Due to the heavy emphasis on SaaS and the high data volumes - most pricing in this market is consumption-based.
Our Performance Indicators are TBD.
We are conducting research on critical jobs to be done for the Analytics section.
The existing personas we serve are below, in priority order. We will likely need additional personas in the future.
Some nuance can be added to our personas and how we approach them. Nearly all analytics questions, workflows, funnels, or any metrics gathering will require technical work to add instrumentation, test, and deploy it. This is the reason we are focusing on Sasha as our primary persona before Parker. We are addressing Sasha in the context that they are supporting Analytics efforts for their team. This means they are interested in how to do tasks related to adding instrumentation code, deploying it, and debugging it in support of analytics-related questions and projects. This is a more focused version of the Sasha overall persona.

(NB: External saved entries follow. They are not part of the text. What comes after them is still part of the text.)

First-principles data

1. dissociation of adsorbed SiBrI2 into adsorbed SiI2 and Br on Si/Ti-terminated C54 TiSi2(131) (a < b < c setting): rev-vdW-DF2 TS Br···Si distance (bond cleavage) 2.88 Å, magnitude of the TS imaginary frequency with the slab atoms held fixed 66 cm-1, q_ads(TS), net Bader charge -0.84 e, zero-point energy correction to the forward activation energy -0.01 eV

rev-vdW-DF2 predicts that the decomposition of surface-bound C₂H₅ to surface-bound CH₃CH and hydrogen adatom on Ru(10-11) has a C-H distance in the transition state (breaking bond) of 1.56 Å, a magnitude of the transition state's imaginary frequency (rigid slab) of 797 cm-1, a net Bader charge on the adsorbate in the transition state of -0.33 e and a zero-point correction to the forward barrier of -0.13 eV.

r2SCAN on r2SCAN+rVV10 geometries run on bare Rh(111), surface Rh atom (bonded to 9 Rh, and to Cl of the adsorbate; level with the adsorbate-free surface's top heavy atom; one of 3 alike) beside the adsorbed product of the step TiCl4 → TiCl3* + Cl*, coverage 1.01 per nm² (remark: the product may have lower forms) finished: Bader charge of Rh (ground state) = 0.07 e, Bader charge of Rh (with the core hole, counting its charge) = -0.05 e, range of the initial-state Rh 3d5/2 shifts over the like atoms (highest less lowest) = 0.11 eV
Simulation summary

formula; symmetry; functional; calculated smallest direct band-gap energy E_g,dir [eV]; density ρ [g cm⁻³]; ΔE vs. competing phases [meV atom⁻¹]
MgMo2(OH)Te4Br; P3m1; HSE06+D3; 0.96; 6.97; 66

First-principles data

According to r2SCAN meta-GGA, Ag4HgSi2S7 [Cc] has an elastic constant (C11) of 82.8 GPa, an elastic constant (C12) of 41.5 GPa, an elastic constant (C13) of 48.8 GPa, an elastic constant (C22) of 66.0 GPa, an elastic constant (C23) of 41.2 GPa and an elastic constant (C33) of 78.5 GPa.
At the r2SCAN meta-GGA level, MgHgSi2As4 [I-4] shows an elastic constant (C16) of -1.8 GPa.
a-Hf$_{0.5}$La$_{0.5}$O$_{1.75}$ / r2SCAN meta-GGA (remark: a learned potential made the glass) / static dielectric constant 21.7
ZrSi2C3 in Imm2, -1.5% uniaxial strain along [010]
functional: HSE
maximum first-shell bond length around carbon: 2.141 Å
average Poisson strain: 0.543 %

Zr₃Ti₆CN₂ in C2/m, No. 12, +0.8% biaxial strain in the (001) plane
functional: r²SCAN
maximum first-shell bond length around carbon: 2.350 Å
perpendicular strain ε⊥ along the (001) normal: -0.477 %

CH₅NO₂ in Pc, No. 7, at 3 GPa
functional: r2SCAN+D3(BJ)
maximum first-shell bond length around carbon: 1.105 Å
volumetric change: -12.15 %

ZrTa₂C in Cmmm, No. 65, +1% biaxial strain in the (001) plane
functional: r²SCAN
maximum first-shell bond length around carbon: 2.442 Å
perpendicular strain ε⊥ along the (001) normal: -0.448 %

CClN in Pmmn, No. 59
functional: HSE06+D3
maximum first-shell bond length around carbon: 1.157 Å

CN in Pnnm, -1.5% biaxial strain in the (010) plane
functional: HSE
maximum first-shell bond length around carbon: 1.584 Å
perpendicular strain ε⊥ along the (010) normal: 0.849 %

SiCN₂ in Pmn2₁, No. 31, +2% biaxial strain in the (001) plane
functional: r²SCAN
maximum first-shell bond length around carbon: 1.583 Å
perpendicular strain ε⊥ along the (001) normal: -1.613 %

monoclinic barium carbonate in P2₁/m, No. 11, at 4 GPa
functional: r²SCAN
maximum first-shell bond length around carbon: 1.286 Å
volumetric change: -11.82 %

orthorhombic potassium cyanide in Pmmn, No. 59
functional: r²SCAN
maximum first-shell bond length around carbon: 1.169 Å

carborundum (SiC) in I2₁2₁2₁, No. 24, at 10 GPa
functional: r²SCAN
maximum first-shell bond length around carbon: 1.600 Å
volumetric change: -4.728 %

Si₂Ge₃C in Imm2, No. 44, at 5 GPa
functional: r²SCAN
maximum first-shell bond length around carbon: 2.095 Å
volumetric change: -4.327 %

TiSi₃C₄ in Amm2, No. 38, +2% biaxial strain in the (001) plane
functional: r²SCAN
maximum first-shell bond length around carbon: 2.029 Å
perpendicular strain ε⊥ along the (001) normal: -1.754 %

monoclinic disilver carbonate, at 2.5 GPa
functional: r²SCAN
maximum first-shell bond length around carbon: 1.296 Å
volumetric change: -4.483 %

Sn₇C in Pmm2, No. 25, +1.5% uniaxial strain along [001]
functional: r²SCAN
maximum first-shell bond length around carbon: 2.424 Å
average Poisson strain: -0.477 %

GeSiC in Imm2, No. 44, +3% uniaxial strain along [100]
functional: r²SCAN
maximum first-shell bond length around carbon: 2.047 Å
average Poisson strain: -0.532 %

monoclinic AgCNS, at 4 GPa
functional: GGA-PBEsol
maximum first-shell bond length around carbon: 1.171 Å
volumetric change: -12.32 %

Si₃CSn₂ in Imm2, No. 44, +0.75% biaxial strain in the (100) plane
functional: r²SCAN
maximum first-shell bond length around carbon: 2.315 Å
perpendicular strain ε⊥ along the (100) normal: -0.589 %

LuCoC₂ in Amm2, No. 38
functional: r²SCAN
maximum first-shell bond length around carbon: 1.376 Å

Y2C3N6 in C2/m, -3% biaxial strain in the (001) plane
functional: HSE
maximum first-shell bond length around carbon: 1.238 Å
perpendicular strain ε⊥ along the (001) normal: 1.107 %

C₃BrN in P2₁/m, No. 11, at 2 GPa
functional: HSE06+D3
maximum first-shell bond length around carbon: 1.353 Å
volumetric change: -16.43 %

C₃IN in P2₁/m, No. 11, at 3 GPa
functional: HSE06+D3
maximum first-shell bond length around carbon: 1.350 Å
volumetric change: -22.09 %

Si₇C in Amm2, No. 38
functional: r²SCAN
maximum first-shell bond length around carbon: 2.135 Å

V3C2N in Immm, +1% biaxial strain in the (001) plane
functional: r²SCAN
maximum first-shell bond length around carbon: 2.081 Å
perpendicular strain ε⊥ along the (001) normal: -0.601 %

In₂C₃N₆ in C2/m, No. 12, +3% uniaxial strain along [100]
functional: HSE
maximum first-shell bond length around carbon: 1.269 Å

Task: estimate the PBEsol result for GeSi3O8 (C2, #5) ((001)-plane biaxial strain: -1.6%).
Answer: a 7.001 Å, cell length b 6.996 Å, c-axis length 6.996 Å, calculated density 2.761 g/cc, average nearest-neighbour interatomic distance 1.634 Å and min. Ge–1NN distance 1.741 Å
First-principles data

NbB (Fm-3m) by PBEsol => computed E_gap 0.0 eV; vs experiment: NbB (Cmcm): band gap = 0 eV (a metal, no gap)
HfMn₂P₂(100) surface (I4/mmm), 3.8 Å thick film by HSE06 => computed E_gap 0.0 eV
{"compound": "rhombohedral Sn2NCl", "space_group": "R-3m", "method": "PET-OMAD-S (machine-learned potential)", "frequency of the lowest Γ-point optical mode (negative values denote imaginary frequencies) [1/cm]": -45.93}
{"compound": "orthorhombic PtTiSi", "space_group": "Pnma", "system": "-0.8% biaxial strain parallel to (001)", "method": "DFT (PBE)", "frequency of the lowest Γ-point optical mode (negative values denote imaginary frequencies) [1/cm]": 75.56}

First-principles data

## CuF₆Mn₂ [#60]
r²SCAN+U results
shear modulus: 25 GPa
Young's modulus: 68 GPa

## BaBrSb [#62]
DFT (r2SCAN) results
magnetic moment: 0.00 μB per atom

## NaCl3 [Pm-3n]
DFT (r2SCAN) results
volume: 20.4 Å³ per atom

## (C₁₂H₈Cl)Cl [#2]
r²SCAN+D4 results
volume: 10.8 Å³ per atom
measured: volume 10.75 Å³/atom (125 K, diffraction)

## Ge₂MnNdNi [#119], double counting: fixed, kelvin: 600
PBEsol+DMFT at 600 K with a fixed double counting, paramagnetic results
remark: 4f levels left out; 4f moments left out
paramagnet's gap by DMFT: 0.0 eV
paramagnet's largest lasting local moment along one axis by DMFT: 3.1 μB
largest instantaneous local moment along one axis by DMFT: 3.37 μB

## Br₆CuInNa₂ [#146]
r²SCAN+rVV10 results
volume: 27.9 Å³ per atom

## IMnO₆Rb [#149]
DFT (r2SCAN) results
formation energy: -1.24 eV per atom

## Ta4GeAs3 [Pmmn], no spin
DFT (r2SCAN) results
density: 12.10 g/cm³
cohesive energy: 5.91 eV/atom
states at Fermi level: 0.39 per eV per atom

## ScCo2 [Fd-3m]
DFT (PBE) results
magnetic moment: 0.59 μB per atom

## Cl₄CsW [#63]
r²SCAN+U+rVV10 results
magnetic moment: 0.00 μB per atom

## Co₂Cu₃Rb₃S₆ [#5]
DFT (r2SCAN) results
volume: 21.4 Å³ per atom

## BaBiAlS4 [P21/c], compare: mixture
DFT (PBEsol) results
volume in PBEsol: 25.04 Å³ per atom
formation energy in PBEsol: -1.187 eV per atom

## BiLaO₆Ra₂ [#225]
DFT (r2SCAN) results
volume: 17.7 Å³ per atom

## CaMnF5 [C2/c]
r²SCAN+U results
swelling on filling with Li: 1.6 %
mean voltage on filling with Li: 3.51 V
mean binding energy of Li in the voids: 3.51 eV per atom
Li atoms taken up per formula unit: 0.5
energy above rivals once filled with Li: 53 meV per atom

## Mg2Rh3Ga [P-3m1]
DFT (r2SCAN) results
volume: 14.1 Å³ per atom

## Cs2MgGe4 [F-43m]
DFT (r2SCAN) results
magnetic moment: 0.00 μB per atom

- tetragonal Co1 Rh1 Sc2 Te2 in P-4m2: r2SCAN V/N 19.4 Å^3/atom
- rhombohedral Al1 C4 N1 Si4 in R3m: HSE06 with spin-orbit coupling where it matters, over all directions average electron effective mass 0.46 m_0
- monoclinic ordered Cs3CuSiTe3.5Se0.5 in Cm: Slack's formula on r²SCAN's elastic constants Slack-model lattice thermal conductivity κL at 300 K 0.3 W m-1 K-1
- cubic As1 Cu6 Ge1 in Fm-3m: r2SCAN bulk modulus B 140 GPa
- hexagonal Ge1 Mg1 N4 Ti4 in P63/mmc, (10-18) slab: r2SCAN work function φ 3.80 eV
- rhombohedral Be1 Ga1 N1 S1 in R3m: r2SCAN crystal density 4.10 g/cc, energy above the convex hull of competing phases 34 meV atom⁻¹, cohesive energy per atom 4.52 eV atom⁻¹
- NaBiO2 in C2/c, wavelength: 430, thickness: 400, diameter: 20, bias: 0.8, gap: HSE06, bands: semilocal: HSE06, with r²SCAN's spin-orbit correction calculated photodiode band gap 2.02 eV
- tetragonal Ga4 Sb3 Sn1 in I-42m, (103) slab: r2SCAN specific surface energy 0.62 J/m2
- tetragonal Ag2 Au1 Ta1 Te4 in P-42m: r²SCAN+rVV10 shear modulus 12 GPa, modulus of elasticity 32 GPa
- orthorhombic ordered In0.75Ga0.25P in Pmn21, bands: hse06, direction: fastest, kelvin: 300, field: 100, length: 50: ensemble Monte Carlo (on r²SCAN's valleys corrected by HSE06) μe along the field (Monte Carlo) 3300 cm²/(V s)
- Li2IrAg in Fm-3m: r2SCAN shear modulus 33 GPa, modulus of elasticity 87 GPa
- orthorhombic Hf1 K2 O3 in Pmc21, (100) slab: r2SCAN specific surface energy 0.32 J/m2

compound & space group & case & theory & remark & result \\
\hline
MnZn2As2 & R-3m & double counting: following, bands: r2scan, kelvin: 600 & r2SCAN+DMFT at 600 K, paramagnetic & - & largest long-lived local moment along one axis in paramagnetic DMFT 4.75 μ_B; highest DMFT-calculated instantaneous local moment along the quantization axis 4.77 μ_B \\
MnSnVO6 & P2_1 & - & r2SCAN+U+rVV10 & - & mass per unit volume 5.52 g/cm3; energy above the lowest-energy combination of other phases 26 meV per atom \\
MnRhB & Amm2 & - & r2SCAN & - & modulus of rigidity (G) 85 GPa; Young's modulus of elasticity 225 GPa \\
Sc3Si4Bi3 & C2/m & - & r2SCAN+rVV10 & - & net magnetization 0.00 μB/atom \\
Ba2LaRuNb4O15 & P4/mbm & double counting: following, bands: pbesol, kelvin: 600 & PBEsol+DMFT at 600 K, paramagnetic & - & energy gap from paramagnetic DMFT 0.0 eV; mass enhancement m*/m from DFT+DMFT 1.45; coefficient of the T-linear electronic heat capacity per formula unit in DMFT 8.2 mJ/(mol K²); largest long-lived local moment along one axis in paramagnetic DMFT 0.33 μ_B; highest DMFT-calculated instantaneous local moment along the quantization axis 1.37 μ_B \\
ScVAsSe2 & P2/m & - & r2SCAN+rVV10 & the magnetic order is undecided & net magnetization 0.07 μB/atom \\
K2Mn7Fe4O20(OH)2 & C2/m & (101)-oriented surface & r2SCAN+U & may be polar & E_surf 1.03 J/m2 \\
AlSi2Bi & Pmm2 & - & r2SCAN+rVV10 & - & net magnetization 0.00 μB/atom \\
CaIr5Si3 & Cmcm & - & r2SCAN & - & calculated band-gap energy 0.00 eV \\
SnC & P21/m & - & r2SCAN+rVV10 & - & cell volume per atom 22.3 Å³/atom \\
FeNiSi & Pnma & - & PBEsol & - & largest site-resolved magnetic moment 1.43 μ_B; μ_0M_s 0.54 T; absolute DOS spin polarization at EF 70 %; energy of the lowest non-ferromagnetic order relative to the ferromagnetic state 34 meV per magnetic atom \\
NdMnN2 & Pmmn & - & r2SCAN & - & formation energy from the elements -1.14 eV/atom \\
First-principles data

- C3 Nb1 Ta2 [Immm, no. 71]: PBE formation energy -0.6 eV/atom
- Ag1 Hg5 Sc1 Zr1 [Amm2, no. 38]: MACE-MPA-0 (machine-learned potential) formation energy -0.1 eV/atom
- Ca6 Ge1 O2 Sn1 [P4/mmm, no. 123]: PBE (remark: doubtful: it includes the strain energy of another functional's geometry) formation energy -1.6 eV/atom
- Ge2 Hf1 O8 Zr1 [I-4, no. 82]: PBE formation energy -2.6 eV/atom
- In1 Sb3 Se4 Te2, 2D slab: PET-OMAD-S (machine-learned potential) formation energy -0.2 eV/atom
- Pt1 S8 Ta3, 2D slab: PET-OMAD-S (machine-learned potential) formation energy -0.8 eV/atom
- Cs4PBr [R-3m]: PBEsol (remark: doubtful: it includes the strain energy of another functional's geometry) formation energy -0.7 eV/atom
- Cd2Zn2SnGe3O12 [R3]: MACE-MPA-0 (machine-learned potential) formation energy -1.6 eV/atom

| crystal | symmetry | functional | atomic volume [Å³/atom] |
|---|---|---|---|
| rhombohedral SnPbCl$_{4}$ | R$\bar{3}$m | r²SCAN+rVV10 | 29.4 |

DFT results

At the DFT-r2SCAN level, bixbyite-type thallium sesquioxide shows a magnetic moment of 0.00 μB/atom.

As part of considering these personas, consider what personas we are not including in this initial list. Specifically, we are not targeting executive personas or Directors with the initial offering. Sasha and Parker are individual contributors and have unique needs different than Directors or executives. They are focused mainly on specific applications and the analytics related to them, whereas executives and Directors will be concerned about multiple, or a "fleet", of applications. We intend to go after these personas eventually and will not intentionally create capabilities that exclude them, but they are not our primary focus at this point.
Our tiering plan will leverage our buyer-based model. The Analytics section, as a bridge from Ops to Dev (Plan) is an inherently collaborative stage. As a result, there are significant Paid Tier possibilities. Core will be seen primarily as a developer on-ramp. This section is subject to change without notice.